Intensity variations that can be expected due to the wavenumber dependences of the Raman scattering cross section
In CARS, the wavelength dependence is more complicated given the nonlinear nature of the process. However, we simplify this by splitting the four-wave mixing into a stimulated Stokes Raman pumping process and an anti-Stokes scattering. The wavenumber dependence of this simplistic model can then be described by the product \(\left( {\nu_{\text{pump}} - \nu_{R} } \right)^{4} \cdot \left( {\nu_{\text{probe}} + \nu_{R} } \right)^{4}\). For completeness, we note that this model was checked against the full CARS signal equation, and it was found that it delivered the same trends between the setups. The resulting values normalized with respect to the maximum are plotted in Fig. 2. The highest intensity can be expected for scheme A. This shows that the wavelength of the probe laser is important here as it determines the anti-Stokes wavelength of the signal and hence the dominating factor of the product. The effect of exchanging the pump and probe can be seen from the results for the schemes B and C. The schemes D and E exhibit the smallest signal intensities. This is reasonable as they involve near-infrared lasers to deliver the pump and Stokes pulses.
From the analysis of the wavelength-dependent scattering cross sections, the schemes A, B, and C seem to be most suited from a CARS point of view. The Raman signals are strongest in schemes A, C, and D, since 355-nm excitation is used. As scheme A provides the highest values for both techniques simply because it provides the largest Stokes wavelength (\(\nu_{\text{pump}} - \nu_{R}\)), it seems to be the best option at this point.
3.2 Momentum conservation
In CARS, the geometric configuration of the beam overlap is crucial. In a quantum mechanical sense, it requires that the momentum of all four photons involved in the interaction is conserved. In a wave sense, this means that the phases have to be matched in order to obtain a coherent superposition. The corresponding wave vector diagram using the example of scheme C is shown in Fig. 3a. When the wave vectors form a closed tetragon, the phase mismatch is zero and the signal intensity is maximized. For the experimentalist, this means that the angles, at which the beams cross, are the crucial parameters. In the laboratory practice, it is common to align a CARS setup such that the three laser beams are guided parallel to each other and then focused into the measurement volume by the same lens as shown in Fig. 3b. Assuming an achromatic lens, the angles can easily be set by the positions of the incident beams on the lens and their distance from the lens center.
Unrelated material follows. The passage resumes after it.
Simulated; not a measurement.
{"conductor": "Cu (fcc)", "boundary": "Σ7 (321)[-111] symmetric tilt boundary", "disorientation_deg": 38.2, "guest": "Cl", "series": ["The resistance that guests add to the Σ7 (321)[-111] symmetric tilt boundary of Cu (fcc)", "The resistance that Cl adds to conductors' grain boundaries"], "method": "Landauer transmission at zero bias between two semi-infinite perfect crystals, from plane-wave PAW DFT in our DFT code, in r²SCAN, PBEsol and LAK (the meta-GGA of Lebeda, Aschebrock and Kümmel), all on one structure. The junction's potential comes from a slab of 99 atoms, with about 15 Å or more of each crystal, k-points that span 38 Å or more, a Gaussian smearing of 0.1 eV and no search for lower electronic states. Each crystal's potential comes from a bulk run of its own. The plane waves fade out smoothly around 450 eV in r²SCAN, 390 eV in PBEsol and 570 eV in LAK. The conductance per area, G, is averaged over the electrons' energies at 300 K, with the atoms at rest, and is summed over 412 inequivalent k-points in r²SCAN, which the program refined. With G₁ and G₂ the perfect crystals' ballistic conductances, the specific resistance is 1/G − (1/G₁ + 1/G₂)/2, a formula that takes the arriving electrons' directions to be randomised. 1 fΩ m² is 10⁻¹⁵ Ω m². Those sizes and methods are of the cell with 4.18 guests per nm². The clean boundary has the same cutoffs, in its own repeat.", "structure_found_by": "The clean boundary is flat, ordered and at 0 K. 1,609 trials on interatomic potentials, ranked by the learned potential PET-MAD, proposed its forms. r²SCAN relaxed the best in a periodic bicrystal, whose boundaries are about 12 Å apart, and this is the lowest that ended soundly, or the simplest that ties with it. It was then set between two perfect crystals at r²SCAN's lattice, which were held at the offset of that bicrystal's grains, and r²SCAN relaxed the 18 Å between them again, in a slab with about 7 Å or more of each. At 1.05 guests per nm², a learned potential proposed the guest's sites, r²SCAN relaxed 7 of them, and the lowest sound one was taken. Each denser cell starts from that site in a smaller repeat, with no new search, so it needn't be the lowest form at its coverage, and whether it would form wasn't calculated. Every cell was relaxed as a bicrystal with guests at one of its two boundaries, whose grains could part and slide, and then between perfect crystals as the clean one was. The guests are an ordered array, and not a random one. The dilute guest had no moment over 0.1 μB, so no cell has spin.", "tests": "On 15 ordered grain boundaries in 11 conductors, 25 Å of each crystal in the slab changed the resistance by at most 0.5%. We also tested leaving out the program's second, refined self-consistent run. After a Gaussian smearing of 0.1 eV, that changed the resistance by about 1% at most in 15 boundaries of elemental metals, but by 5.5% in copper's coherent twin, which reflects only 3%, and by up to 10% in compounds. With Fermi–Dirac occupations at 300 K and k-points that span 57 Å, it changed by at most 2.5% in 18 small boundaries of six compounds, which include that worst one. Relaxing a region about 10 Å thicker around each of those boundaries changed its resistance by at most 2%. As a second code, SIESTA with TBtrans repeated 103 of our smaller ordered boundaries in PBEsol, on the same structures and by the same formula. Of those, 45 had a guest, and 86 were drawn at random. It gave no result on 1 more. It hadn't finished 12 more. Our DFT code's whole resistance differed from SIESTA's by a median 1.3%, and by at most 20%. In seven null tests, in which the guest was the host's own atom in a shaken supercell, the resistance came within 1.5% of the clean boundary's, and our margin for a real change is twice that. Without the refined run, what the guests add in the main method moved by a median 0.2% of the clean boundary's resistance, and by at most 3%, in 51 cells of 19 cases. A null test at copper's coherent twin was then 3.6% off, so without that run the margin is 7% at a boundary that reflects under a tenth.", "lab_check": "We found no usable measurement of what a known amount of an impurity adds to a boundary's resistance. On elemental metals' clean boundaries this method missed its lab check, as in earlier studies, since real polycrystals resisted up to several times as much.", "the_dilute_site": {"about": "In r²SCAN, PBEsol and RPBE, on r²SCAN's structures, scaled to each method's lattice, at a fixed length and at 0 K. A negative energy favours the boundary over the guest's lowest site in the bulk. In 20 tests, twice the area moved such an energy by about 0.04 eV on average (3 to 6% of the mean size), and by 0.2 eV at most. The lab check above isn't of these energies.", "sort": "in place of Cu", "distance_from_the_boundary's_plane_A": 0.76, "segregation_energy_eV": {"r²SCAN": -1.03, "PBEsol": -0.93, "RPBE": -0.85}}, "by_coverage": [{"guests_per_nm2": 1.05, "guests'_spacing_along_their_rows_and_between_those_A": [9.1, 10.4], "doubts": ["Some of these results are doubtful; see the notes after them."], "results": {"r²SCAN": {"specific_resistance_fOhm_m2": 0.305, "conductance_per_fOhm_m2": 0.8483, "perfect_crystal's_ballistic_conductance_per_fOhm_m2": 1.14, "percent_of_channels_reflected": 25.9, "program's_estimate_of_the_k_sum's_error_in_the_conductance_percent": 0.6}, "PBEsol": {"specific_resistance_fOhm_m2": 0.3, "conductance_per_fOhm_m2": 0.8528, "perfect_crystal's_ballistic_conductance_per_fOhm_m2": 1.15, "percent_of_channels_reflected": 25.6, "program's_estimate_of_the_k_sum's_error_in_the_conductance_percent": 0.6}, "LAK": {"specific_resistance_fOhm_m2": 0.314, "conductance_per_fOhm_m2": 0.8408, "perfect_crystal's_ballistic_conductance_per_fOhm_m2": 1.14, "percent_of_channels_reflected": 26.4, "program's_estimate_of_the_k_sum's_error_in_the_conductance_percent": 0.5}}, "clean_boundary's_specific_resistance_fOhm_m2": {"r²SCAN": 0.157, "PBEsol": 0.155, "LAK": 0.162}, "added_resistance_fOhm_m2": {"r²SCAN": 0.149, "PBEsol": 0.144, "LAK": 0.152}, "added_as_percent_of_the_clean": {"r²SCAN": 95, "PBEsol": 93, "LAK": 93}, "agreement": "All 3 methods with a value have it raise the resistance, by 93% to 95%.", "in_r²SCAN": {"guest's_neighbours_within_1.25_times_its_shortest_bonds_A": {"Cu": [2.38, 2.39, 2.43, 2.45, 2.48, 2.64, 2.86]}, "widening_over_the_clean_boundary_A": 0.06, "grains'_slide_from_the_start_A": 0.03, "largest_change_in_a_distance_under_3.5_A_from_the_start_A": 0.04, "guest's_Bader_charge_e": -0.59}, "notes_on_the_results": {"doubts": ["In r²SCAN and PBEsol and LAK this cell or the clean one lacks the second, refined self-consistent run, so their difference is less sure."]}}, {"guests_per_nm2": 4.18, "guests'_spacing_along_their_rows_and_between_those_A": [4.4, 5.5], "doubts": ["Some of these results are doubtful; see the notes after them."], "results": {"r²SCAN": {"specific_resistance_fOhm_m2": 1.06, "conductance_per_fOhm_m2": 0.5169, "perfect_crystal's_ballistic_conductance_per_fOhm_m2": 1.14, "percent_of_channels_reflected": 54.8, "program's_estimate_of_the_k_sum's_error_in_the_conductance_percent": 0.7}, "PBEsol": {"specific_resistance_fOhm_m2": 1.01, "conductance_per_fOhm_m2": 0.5324, "perfect_crystal's_ballistic_conductance_per_fOhm_m2": 1.15, "percent_of_channels_reflected": 53.5, "program's_estimate_of_the_k_sum's_error_in_the_conductance_percent": 0.7}, "LAK": {"specific_resistance_fOhm_m2": 1.11, "conductance_per_fOhm_m2": 0.5044, "perfect_crystal's_ballistic_conductance_per_fOhm_m2": 1.14, "percent_of_channels_reflected": 55.8, "program's_estimate_of_the_k_sum's_error_in_the_conductance_percent": 0.7}}, "clean_boundary's_specific_resistance_fOhm_m2": {"r²SCAN": 0.157, "PBEsol": 0.155, "LAK": 0.162}, "added_resistance_fOhm_m2": {"r²SCAN": 0.904, "PBEsol": 0.85, "LAK": 0.944}, "added_as_percent_of_the_clean": {"r²SCAN": 577, "PBEsol": 547, "LAK": 582}, "agreement": "All 3 methods with a value have it raise the resistance, by 547% to 582%.", "in_r²SCAN": {"guest's_neighbours_within_1.25_times_its_shortest_bonds_A": {"Cu": [2.31, 2.33, 2.44, 2.44]}, "widening_over_the_clean_boundary_A": 0.51, "grains'_slide_from_the_start_A": 1.18, "largest_change_in_a_distance_under_3.5_A_from_the_start_A": 1.24, "guest's_Bader_charge_e": -0.61}, "notes_on_the_results": {"doubts": ["From its start at the searched site the grains slid by 1.2 Å, and neighbours' distances changed by up to 1.2 Å. So the boundary has changed its form, and the added resistance includes that.", "In r²SCAN and PBEsol and LAK this cell or the clean one lacks the second, refined self-consistent run, so their difference is less sure."]}}], "the_boundary": {"about": "In r²SCAN, for the clean boundary in the periodic bicrystal. A bond joins atoms within 3.05 Å. An atom is disturbed if its neighbours lie, as a root mean square, over a tenth of the shortest bond from their places in either grain.", "lattice_constants_A": [3.576, 3.576, 3.576], "energy_J_m2": 0.951, "excess_volume_A3_per_A2": 0.25, "repeat's_area_A2": 23.9, "the_boundary's_plane_is": "no mirror or glide plane", "disturbed_atoms_per_nm2": 41.8, "net_bonds_missing_per_nm2": 16.7, "shortest_distances_A": {"bicrystal": {"Cu–Cu": 2.31}, "bulk": {"Cu–Cu": 2.53}}}, "structure_at_4.18_guests_per_nm2": {"guest's_place_among_the_atoms_between_counted_from_0": 20, "repeat_in_the_plane_A": [[4.1288, 3.8621, 0.0], [-2.0644, 3.8621, 0.0]], "lower_crystal": {"fills_the_heights_below_A": 3.225, "vectors_A": [[-2.0644, 3.8621, 0.0], [-4.1288, -3.8621, 0.0], [0.0, -2.4828, 0.4778]], "atoms_A": [["Cu", -0.83, 4.016, 6.331]]}, "atoms_between_A": [["Cu", 1.236, 3.466, 3.462], ["Cu", -0.832, 4.846, 3.945], ["Cu", -0.832, 2.364, 4.42], ["Cu", 3.299, 3.745, 4.901], ["Cu", 1.234, 5.125, 5.369], ["Cu", 1.231, 2.644, 5.851], ["Cu", -0.83, 4.024, 6.336], ["Cu", -0.829, 1.541, 6.813], ["Cu", 1.23, 6.774, 7.291], ["Cu", 1.237, 4.303, 7.758], ["Cu", 1.227, 1.824, 8.253], ["Cu", -0.837, 3.213, 8.714], ["Cu", 3.297, 4.558, 9.189], ["Cu", 1.201, 5.921, 9.701], ["Cu", 1.21, 3.488, 10.159], ["Cu", -0.83, 4.897, 10.693], ["Cu", -0.84, 2.371, 11.01], ["Cu", 3.28, 3.681, 11.516], ["Cu", 1.465, 5.255, 12.265], ["Cu", -0.147, 1.367, 13.122], ["Cl", 0.27, 3.644, 13.408], ["Cu", 2.61, 3.301, 14.001], ["Cu", 2.289, 5.676, 14.81], ["Cu", 0.25, 0.42, 15.357], ["Cu", 0.293, 2.899, 15.731], ["Cu", 0.273, 5.425, 16.196], ["Cu", 2.332, 3.998, 16.661], ["Cu", 2.355, 6.468, 17.185], ["Cu", 0.301, 1.255, 17.66], ["Cu", 0.296, 3.744, 18.1], ["Cu", 2.366, 2.365, 18.614], ["Cu", 2.363, 4.828, 19.085], ["Cu", -1.761, 3.458, 19.559], ["Cu", 0.3, 2.082, 20.033], ["Cu", 0.3, 4.56, 20.507], ["Cu", 2.367, 3.179, 20.999], ["Cu", 2.369, 5.662, 21.472]], "upper_crystal": {"fills_the_heights_above_A": 21.708, "vectors_A": [[2.0644, -3.8621, 0.0], [4.1288, 3.8621, 0.0], [0.0, 2.4828, 0.4778]], "atoms_A": [["Cu", 2.37, 4.834, 19.08]]}}, "run_times": ["r²SCAN relaxation between two leads, in our DFT code (67 atoms): 10 s on one H200.", "r²SCAN relaxation of a bicrystal and its third vector, in our DFT code, 2 runs (200 atoms): 150 to 156 s each on 32 vCPUs (Intel Xeon).", "r²SCAN relaxation between two leads, in our DFT code (268 atoms): 776 s on 32 vCPUs (AMD EPYC).", "r²SCAN transmission in our DFT code, 3 runs (99 to 396 atoms): 48 to 397 s each on one H100.", "PBEsol transmission in our DFT code, 3 runs (99 to 396 atoms): 48 to 407 s each on one H100.", "LAK transmission in our DFT code, 3 runs (99 to 396 atoms): 57 to 543 s each on one H100.", "r²SCAN relaxation of a bicrystal and its third vector, in our DFT code, 2 runs (50 atoms): 54 to 76 s each on 16 vCPUs (AMD EPYC, Intel Xeon 6975P-C).", "r²SCAN relaxation between two leads, in our DFT code (67 atoms): 11 s on one H100."]}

In this way, a multitude of phase-matching geometries can be realized including the common planar and folded BOXCARS arrangements [5, 26]. The beam geometry in the focal spot eventually determines the shape of the measurement volume [27], and influences the signal intensity. For a simplistic collinear configuration, it can be shown that the signal intensity is proportional to the square of the length of the measurement volume [5]. Strictly speaking, this relationship only holds for collinear plane wavefronts, while we will consider focused beams in this work. However, it is reasonable to assume that the wavefronts in the focal waist of a Gaussian beam are plane over a small distance. In addition, the crossing angles of the beams with respect to the optical axis are considered small. Hence, the assumption of a quadratic relationship is justified in the semiquantitative assessment to be presented in the following.
a CARS wave vector diagram. b Schematic arrangement to obtain phase-matching conditions in CARS. c 2D projection of the beam overlap in CARS; the red area illustrates the measurement volume
In order to compare the five different CARS-RS schemes, we consider a planar BOXCARS geometry as shown in Fig. 3b. Even this configuration leaves a high degree of freedom in an experiment. Herein, a single case with the following parameters will be examined: (1) The lens is achromatic and has a focal length of 300 mm; (2) The beams are Gaussian beams and have a diameter of 10 mm before the lens; (3) The pump beam is located at a distance of x pump = 15 mm from the optical axis. These boundary conditions determine all the angles and distances. The CARS measurement volume geometry, in particular its length, can then be determined by looking at the region where all three laser beams overlap. This overlap has been simulated and a 2D projection of such an overlap is shown in Fig. 3c. The plot shows the beam waist in the vicinity of the focal spot without taking the intensity distribution into account. As the beams have different wavelengths, the resulting waists in the focal plane exhibit different diameters. The red area represents the region, in which all three beams are present.
For further analysis, the measurement volume length was determined as the distance Δy that ranges between the two ends of the red area on the y-axis. Like for the scattering cross section, a simple factor is used to estimate the influence of the measurement volume length on the signal intensity. As mentioned above, in CARS the signal intensity depends on the squared length, whereas the RS signal is known to be linear versus probe volume length. Normalizing the resulting values with respect to the maximum, which is found for scheme D, the distribution shown in Fig. 4 is obtained. Scheme D exhibits the longest volume, the volumes of the schemes A, C, and E are about 50–70 % shorter, and that of scheme B is about 80 % shorter. The length factors plotted in Fig. 4 vary accordingly.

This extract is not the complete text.